Measuring Bias in Self-Reports and Tracking
Objectively, measuring bias in a tracking method itself is inherently difficult, because we know that other benchmarks (surveys) carry error too. We therefore attack the problem in three stages: First, we assess the validity of our data and method. RQ1 is hence: Can we generally support existing findings of bias in self-reports with our sample and study design? RQ2 aims at the distinction between respondents providing desktop and mobile device data: Do we find systematic differences in the bias of self-reports between both groups? Do these differences appear because of different sociodemographic makeup of the groups (which would point to a sampling issue) or not (which would be an indicator of differences in behavior)?
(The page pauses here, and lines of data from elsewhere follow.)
Monoclinic PbHg3Se2Te2 from first principles

This crystal was built from PbCd3Se2Te2 (Pm; itself made from CdSe by substitution) by replacing Cd by Hg.

The geometry is from PBE (VASP, 450 eV cutoff) under symmetry constraints. Single-point runs followed with the hybrid HSE06@PBE (GPAW). Values from the machine-learned potential SevenNet-l3i5 follow a separate relaxation.

Computing times, on virtual CPUs of a shared server
Method | k-points | One run
PBE (VASP) | 3×5×2 | not given
SCAN (GPAW) | 3×5×2 | 78 min on 8 CPUs
HSE06@PBE (GPAW) | 2×3×1 | 8.1 min on 6 CPUs
SevenNet-l3i5 | n/a | under 1 s on 1 CPU
One run is the wall time to compute the 16-atom cell from scratch, at fixed geometry with those k-points, plus any analysis of its bands, orbitals and charges, which differs between methods.

A machine-learned potential finds that this structure, once disturbed, distorts and gains at least 15 meV per atom. Spin-orbit coupling is left out of the properties listed below, though the crystal holds Hg, Pb and Te.

The crystal is monoclinic (Pm). Its primitive cell in POSCAR format:
PbHg3Se2Te2
1.0
-0.9096 7.7512 0
0 0 4.6408
15.9491 0.0002 0
Se Hg Te Pb
4 6 4 2
Direct
0.1712 0.5 0.0445
0.1791 0 0.5528
0.9579 0 0.8205
0.4665 0.5 0.8354
0.9996 0 0.992
0.5047 0.5 0.0112
0.7191 0 0.2582
0.217 0.5 0.213
0.0118 0.5 0.4918
0.7758 0.5 0.7734
0.6916 0 0.071
0.3737 0 0.2904
0.9181 0.5 0.3121
0.7144 0.5 0.5908
0.5104 0 0.4932
0.2889 0 0.7497

Property | PBE | HSE06@PBE | SevenNet-l3i5
Band gap (eV) | 0.23 | 0.78 | n/a
Formation energy (eV/atom) | −0.198 | n/a | −0.218
Volume per atom (Å³) | 35.86 | n/a | 36.26

The PBE gap is so narrow that the bands may be crossed or inverted. Local-orbital LDA in the program CP2K disagrees on the volume per atom, giving 31.41 Å³.

At 0 K, SevenNet-l3i5 finds a vibration that is very soft or unstable.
Crystal record: KLaHfPbO6 (F-43m)

KLaHfPbO6 was modelled from KLaHfSnO6 (F-43m) by replacing Sn by Pb.

How was it computed?
The geometry is from PBEsol (GPAW, 800 eV cutoff) under symmetry constraints. Single-point runs followed with r2SCAN (VASP). Values from the machine-learned potential MACE-MPA-0 follow a separate relaxation.

Computing times, on virtual CPUs of a shared server
Method | k-points | One run
PBEsol (GPAW) | 7×7×7 | 3.1 min on 2 CPUs
r2SCAN (VASP) | 7×7×7 | not given
HSE06@PBE (GPAW) | 4×4×4 | 5.9 min on 4 CPUs
MACE-MPA-0 | n/a | under 1 s on 1 CPU
One run is the wall time to compute the 10-atom cell from scratch, at fixed geometry with those k-points, plus any analysis of its bands, orbitals and charges, which differs between methods.

A machine-learned potential finds that this structure, once disturbed, distorts and gains at least 128 meV per atom. Spin-orbit coupling is left out of the properties listed below, though the crystal holds Pb.

Where are the atoms?
data_KLaHfPbO6
_symmetry_space_group_name_H-M 'F-43m'
_symmetry_Int_Tables_number 216
_cell_length_a 8.298
_cell_length_b 8.298
_cell_length_c 8.298
_cell_angle_alpha 90
_cell_angle_beta 90
_cell_angle_gamma 90
loop_
_atom_site_label
_atom_site_fract_x
_atom_site_fract_y
_atom_site_fract_z
O1 0 0 0.2458
K1 0.25 0.25 0.25
Pb1 0 0 0.5
La1 0.25 0.25 0.75
Hf1 0 0 0

Hf has 6 O at 2.04 Å; Pb has 6 O at 2.11 Å.

What is known of its stability?
At 0 K, MACE-MPA-0 finds it unstable, with imaginary vibration at the zone centre (down to 247i cm⁻¹).

What does the calculation predict?
Property | PBEsol | MACE-MPA-0 | r2SCAN
Band gap (eV) | 2.76 | n/a | 3.26
Formation energy (eV/atom) | −2.364 | −2.475 | n/a
Volume per atom (Å³) | 14.28 | 14.70 | n/a

In PBEsol the gap is direct; the valence edge is mainly O p.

Ti3W3Ir2 (Pmm2)

The starting structure is that of V3Ir (Pm-3n), with V replaced by equal parts of Ti and W in one ordered arrangement.

Method
We optimised the atoms and lattice with plane-wave r2SCAN in VASP, keeping the symmetry. For comparison we relaxed it with the machine-learned potential MACE-MPA-0.

Computing times, on virtual CPUs of a shared Intel Xeon server
Method | k-points | One run
r2SCAN (VASP) | 8×8×8 | not given
r2SCAN (GPAW) | 8×8×8 | 6.6 min on 8 CPUs
MACE-MPA-0 | n/a | under 1 s on 1 CPU
One run is the wall time to compute the 8-atom cell from scratch, at fixed geometry with those k-points, plus any analysis of its bands, orbitals and charges, which differs between methods.

The density of states is a broadened average over interpolated bands, and can be 20% or more from the value at the Fermi level itself. The k-mesh alone can make changes of about 3% in the density of states, so its trend here is hardly resolved.

Structure
The crystal is orthorhombic (Pmm2). Its primitive cell in extended XYZ format, in Å:
8
Lattice="4.9362 0 0 0 5.0407 0 0 0 4.975" pbc="T T T"
Ti 0 2.52 1.262
Ti 1.242 0 2.474
Ti 3.694 0 2.474
W 0 2.52 3.764
W 2.468 1.257 0.001
W 2.468 3.784 0.001
Ir 2.468 2.52 2.461
Ir 0 0 0

Properties
Property | r2SCAN | MACE-MPA-0
Formation energy (eV/atom) | −0.453 | −0.429
Bulk modulus (GPa) | n/a | 280
Density of states within 0.4 eV of E_F (states/eV per atom) | 0.67 | n/a

Stability
At 0 K, MACE-MPA-0 finds no imaginary vibration in a supercell of 64 atoms.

Crystal record: ZrAgTeSe (R3m)

The starting structure is that of AgSnSe2 (R-3m), with half of the Se replaced by Te and Sn replaced by Zr in one ordered arrangement.

How was it computed?
The geometry is from PBEsol (VASP, 450 eV cutoff) under symmetry constraints. Values from the machine-learned potential PET-OMAD-S follow a separate relaxation.

Computing times, on virtual CPUs of a shared server
Method | k-points | One run
PBEsol (VASP) | 11×11×11 | 1.9 min on 1 CPU
LAK (VASP) | 11×11×11 | 5.3 min on 2 CPUs
PET-OMAD-S | n/a | under 1 s on 1 CPU
One run is the wall time to compute the 4-atom cell from scratch, at fixed geometry with those k-points, plus any analysis of its bands, orbitals and charges, which differs between methods.

A machine-learned potential finds that this structure, once disturbed, distorts and gains at least 74 meV per atom. The density of states is a broadened average over interpolated bands, and can be 20% or more from the value at the Fermi level itself. The Fermi velocity is from interpolated bands, which at times puts it 10 to 20% too low. The k-mesh alone can make changes of about 3% in the density of states, so its trend here is hardly resolved.

Where are the atoms?
The crystal is trigonal (R3m). Its primitive cell in extended XYZ format, in Å:
4
Lattice="-1.8879 3.2699 0 1.8879 3.2699 0 -1.8879 -1.09 -7.3859" pbc="T T T"
Se -1.888 3.27 -5.462
Zr -1.888 1.09 -3.823
Ag 0 2.18 -7.274
Te 0 2.18 -1.906

What does the calculation predict?
Method | Formation energy (eV/atom) | Volume per atom (Å³) | Density of states at E_F (states/eV per atom) | Mean Fermi velocity (10⁵ m/s)
PBEsol | −0.622 | 22.80 | 0.58 | 4.0
PET-OMAD-S | −0.612 | 22.90 | n/a | n/a

It has no band gap in PBEsol, and the states at the Fermi level are mainly Zr d.

What is known of its stability?
At 0 K, PET-OMAD-S finds almost no stiffness against one strain.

Cubic Ti5Rh3 from first principles

The starting structure is a calculated one, made by putting other elements into a structure from the Materials Project or the Crystallography Open Database and relaxing it with the learned potential PET-OMat.

The geometry is from r2SCAN (our DFT code, 500 eV cutoff) under symmetry constraints. Single-point runs followed with the hybrid HSE06 (our DFT code). Values from PBEsol (our DFT code) follow a separate relaxation.

Computing times, on virtual CPUs of a shared AMD EPYC server
Method | k-points | One run
r2SCAN (our DFT code) | 8×8×8 | 36 s on 1 CPU
r2SCAN (VASP) | 8×8×8 | not given
PBEsol (our DFT code) | 8×8×8 | 19 s on 1 CPU
r2SCAN+rVV10 (VASP) | 8×8×8 | not given
TM (VASP) | 8×8×8 | not given
HSE06 (our DFT code) | 7×7×7 | 94 s on 6 CPUs
HSE12 (our DFT code) | 7×7×7 | 70 s on 6 CPUs
One run is the wall time to compute the 8-atom cell from scratch, at fixed geometry with those k-points, plus any analysis of its bands, orbitals and charges, which differs between methods.

The resistivity is only the part that phonons cause in a perfect, ordered crystal, by the Boltzmann equation with harmonic phonons and no thermal expansion. In tests, half of 74 compounds measured 1.1 to 2 times r2SCAN's value, or 1.2 to 2.1 times PBEsol's, in part from their defects. A quarter measured more, carbides often several times as much, and a few about a third less than was computed. With a mean free path under about 3 nm a real metal's resistivity begins to saturate. That is left out, and may be why PBEsol puts titanium's and vanadium's about 25% high. HSE06 tends to make a metal's bands too wide and its moments too large, so a GGA is often nearer to measurement. The density of states is a broadened average over interpolated bands, and can be 20% or more from the value at the Fermi level itself.

Property | Method and value
Formation energy (eV/atom) | r2SCAN gives −0.650, PBEsol gives −0.628
Volume per atom (Å³) | r2SCAN gives 14.94, PBEsol gives 14.60
Resistivity from phonons at 300 K (mean over directions), in μΩ cm | PBEsol gives 49.0
Bulk modulus (GPa) | PBEsol gives 186
Density of states at E_F (states/eV per atom) | r2SCAN gives 1.13, HSE06 gives 0.94, PBEsol gives 1.10
Shear modulus (GPa) | PBEsol gives 52

It has no band gap in r2SCAN, and the states at the Fermi level are mainly Ti d. It has none in HSE06 or HSE12 either.

At 0 K, PBEsol finds no imaginary vibration in a supercell of 64 atoms.

Cubic, Im-3m (No. 229), with a = 6.206 Å
Ti 2a (0, 0, 0), 8c (1/4, 1/4, 1/4)
Rh 6b (0, 0, 1/2)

La6SnPb2 (Amm2)

This crystal was modelled from La6GeSb2 (Amm2) by replacing Sb by Pb, then replacing Ge by Sn.

How was it computed?
Structure relaxed by r2SCAN in our DFT code. Also run on that structure: vdW-DF3-opt2 (Quantum ESPRESSO). Relaxed separately: the hybrid HSE06 (our DFT code) and PBEsol (our DFT code).

Computing times, on virtual CPUs of a shared AMD EPYC server
Method | k-points | One run
r2SCAN (our DFT code) | 7×4×4 | 2.9 min on 1 CPU
r2SCAN (VASP) | 7×4×4 | not given
PBEsol (our DFT code) | 7×4×4 | 83 s on 1 CPU
vdW-DF3-opt2 (Quantum ESPRESSO) | 7×4×4 | not given
LAK (VASP) | 7×4×4 | not given
HSE06 (our DFT code) | 7×4×4 | 98 s on 6 CPUs
One run is the wall time to compute the 9-atom cell from scratch, at fixed geometry with those k-points, plus any analysis of its bands, orbitals and charges, which differs between methods.

A machine-learned potential finds that this structure, once disturbed, distorts and gains at least 8 meV per atom. HSE06 tends to make a metal's bands too wide and its moments too large, so a GGA is often nearer to measurement. vdW-DF3-opt2 is a nonlocal van der Waals functional of the third generation, whose exchange and kernel were fitted together to molecular dimers. The density of states is a broadened average over interpolated bands, and can be 20% or more from the value at the Fermi level itself.

Where are the atoms?
Orthorhombic, Amm2 (No. 38), with a = 4.720 Å, b = 14.906 Å, c = 8.772 Å
Sn 2a (0, 0, 0.489)
Pb 4e (1/2, 0.3132, 0.444)
La 2a (0, 0, 0.995), 2b (1/2, 0, 0.743), 4d (0, 0.2961, 0.158), 4e (1/2, 0.1040, 0.299)

What is known of its stability?
The machine-learned potential SevenNet-l3i5 relaxes the crystal into a higher symmetry, or very nearly so.

What does the calculation predict?
Formation energy (eV/atom): r2SCAN gives −0.659, HSE06 gives −0.648, PBEsol gives −0.536
Volume per atom (Å³): r2SCAN gives 34.28, HSE06 gives 34.20, PBEsol gives 32.53
Density of states at E_F (states/eV per atom): r2SCAN gives 0.90, HSE06 gives 0.79, PBEsol gives 1.03, vdW-DF3-opt2 gives 1.09

It has no band gap in r2SCAN, and the states at the Fermi level are mainly La d. It has none in HSE06 either. LDA in the program GPAW has no result, as it didn't converge within the allowed steps.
Orthorhombic Sc3SbTe2 from first principles

The starting structure is a calculated one from the Alexandria database (agm005650868).

Method
We optimised the atoms and lattice with plane-wave r2SCAN in our DFT code, keeping the symmetry. For comparison we relaxed it with the hybrid HSE06 (our DFT code), PBEsol (our DFT code) and the hybrid HISS+SOC (our DFT code).

Computing times, on virtual CPUs of a shared Intel Xeon server
Method | k-points | One run
r2SCAN (our DFT code) | 10×10×10 | 3.1 min on 2 CPUs
PBEsol (our DFT code) | 10×10×10 | 1.8 min on 2 CPUs
r2SCAN+D3(BJ)+SOC (our DFT code) | 10×10×10 | 3.8 min on 4 CPUs
OFR2 (VASP) | 10×10×10 | not given
HISS+SOC (our DFT code) | 8×8×8 | 11 min on 16 CPUs
HSE06 (our DFT code) | 8×8×8 | 2.4 min on 8 CPUs
One run is the wall time to compute the 6-atom cell from scratch, at fixed geometry with those k-points, plus any analysis of its bands, orbitals and charges, which differs between methods.

HSE06 tends to make a metal's bands too wide and its moments too large, so a GGA is often nearer to measurement. HISS+SOC tends to make a metal's bands too wide and its moments too large, so a GGA is often nearer to measurement. HISS is a doubly range-separated hybrid on PBE, with exact exchange only at middle range. The density of states is a broadened average over interpolated bands, and can be 20% or more from the value at the Fermi level itself.

Structure
The crystal is orthorhombic (Immm). Its primitive cell in JSON:
{"lattice_angstrom": [[-4.1654, 0.0, 0.0], [0.0, 5.8738, 0.0], [2.0827, -2.9369, -6.2609]], "species": ["Sc", "Sc", "Sc", "Sb", "Te", "Te"], "fractional": [[0.0, 0.0, 0.0], [0.6576, 0.6576, 0.3153], [0.3424, 0.3424, 0.6847], [0.0, 0.5, 0.0], [0.3307, 0.8307, 0.6615], [0.6693, 0.1693, 0.3385]]}

Properties
Formation energy (eV/atom): r2SCAN gives −1.270, HSE06 gives −1.241, PBEsol gives −1.135
Volume per atom (Å³): r2SCAN gives 25.53, HSE06 gives 25.16, PBEsol gives 24.47, HISS+SOC gives 25.13
Bulk modulus (GPa): PBEsol gives 70
Density of states at E_F (states/eV per atom): r2SCAN gives 0.62, HSE06 gives 0.48, PBEsol gives 0.60, HISS+SOC gives 0.46
Shear modulus (GPa): PBEsol gives 36
Debye temperature from elasticity (K): PBEsol gives 284

It has no band gap in r2SCAN, and the states at the Fermi level are mainly Sc d. It has none in HISS+SOC or HSE06 either.

Stability
At 0 K, r2SCAN finds no imaginary vibration at the zone centre.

CaEu2Al3Ge3 (P63/mmc)

The starting structure is that of CaAlSi (P63/mmc), with the Ca on one of its sites replaced by Eu, and Si replaced by Ge.

VASP relaxed the atoms and the lattice in PBE+U, with PBE PAW potentials (Al, Ca_pv, Ge_d, Eu), a 520 eV cutoff, Gaussian smearing of 0.1 eV, U = 6 eV on Eu f and 7×7×1 k-points along the computed cell's own vectors. The spins are collinear and spin–orbit coupling is left out, so no moment has an orbital part. An atom's moment is the part within a sphere round it, so the atoms' moments needn't add up to the cell's. In a test, a search of spin orders like the one below ended with antiparallel spins for three in four known antiferromagnets, and with parallel ones for seven in eight ferromagnets.

Computing times, on virtual CPUs of a shared Intel Xeon server
Method | k-points | Work | Runs | Total CPU time
PBE+U (VASP) | 7×7×1 | 1 cell of 18 atoms, relaxed | 8 | 15 h
A total includes any relaxation, mostly from another method's geometry, and further runs for band edges, spin states, other properties or references, whose cells and meshes can differ.

The PBE+U formation energy is against the pure elements, each relaxed by the same method, and has no fitted corrections. In a test on known compounds, such values lay typically 0.05 eV per atom from measured enthalpies, and over 0.18 in one case of ten. It doesn't show whether the crystal is stable against other compounds.

The crystal is hexagonal (P63/mmc). Its 18-atom cell in POSCAR format:
CaEu2Al3Ge3
1.0
4.2902 0 0
-2.1451 3.7154 0
0 0 27.2324
Al Ca Ge Eu
6 2 6 4
Direct
0.6667 0.3333 0.9101
0.6667 0.3333 0.75
0.6667 0.3333 0.5899
0.3333 0.6667 0.4101
0.3333 0.6667 0.25
0.3333 0.6667 0.0899
0 0 0.5
0 0 0
0.6667 0.3333 0.0737
0.6667 0.3333 0.4263
0.6667 0.3333 0.25
0.3333 0.6667 0.75
0.3333 0.6667 0.5737
0.3333 0.6667 0.9263
0 0 0.8338
0 0 0.3338
0 0 0.6662
0 0 0.1662

Spin moments in μB, in the same order of atoms:
PBE+U: 0.00 0.00 0.00 0.00 0.00 0.00 0.00 0.00 0.01 0.01 0.02 −0.02 −0.01 −0.01 6.72 −6.72 6.72 −6.72

Net spin moment of the 18-atom cell: PBE+U gives 0.00 μB
Formation energy: PBE+U gives −0.490 eV/atom
Volume: PBE+U gives 24.12 Å³ per atom

In PBE+U the state given has antiparallel spins that cancel, and no gap or one of under 0.1 eV. Its spins started with sizes of 7 μB on Eu. The crystal was first relaxed from a start with parallel spins, and two other patterns of signs were then tried at that geometry. The lower lay 2 meV per atom of Eu below the first state, so it was relaxed in its turn and is the one given. The first had parallel spins, with a net moment of 28.41 μB for this cell. So small a difference leaves the true order open. The relaxation kept the symmetry of the atoms and their starting spins. Any distortions of under 0.02 Å were then averaged out.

Crystal record: Mg2Cd4S5Se (Pmm2)

Mg2Cd4S5Se was built from Mg2Pb4S5Se (Pmm2; itself made from PbS by substitution) by replacing Pb by Cd.

Structure relaxed by HSE06 in a DFT program. Relaxed separately: r2SCAN, r2SCAN+SOC and the machine-learned potential MACE-MPA-0.

Computing times, on virtual CPUs of a shared Intel Xeon server
Method | k-points | One run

Finally (RQ3), using simulation, we explore an example model built from the data to show how bias in exposure measurements propagates into analyses of other variables. The analyses are made possible by a particular multimethod study design, which is presented first.
Study Design
The data used in this study were collected in integrated multimethod design combining cross-sectional and daily surveys as well as tracking data of the same sample (Stark, Magin, & Jürgens, 2017). We used a commercial access panel to recruit a quota sample of 459 participants who were the representatives of the German online population (14–69 years) regarding age, gender, education, and usage of Facebook (condition: having an account and using it at least once a week). Participation was incentivized through the access panel’s bonus point system, paying an equivalent of €1 per day plus a base amount of €3.5 for a total of roughly US$15. Descriptive statistics and question wordings can be found in the Online Appendix. An initial cross-sectional online survey assessed sociodemographics along with media usage. For Internet usage, respondents gave time estimates of usage on a “typical day” on an Ordinal Scale ranging from less than 1 hr to more than 6 hr per day in steps of on hour each. Usage of other sources was collected but is not considered further here. The main study module consisted of a daily online survey over the period of 14 days. On each of those days, participants were asked to list the two subjectively most important political issues of the respective day (open-ended). These issue mentions were coded manually afterward.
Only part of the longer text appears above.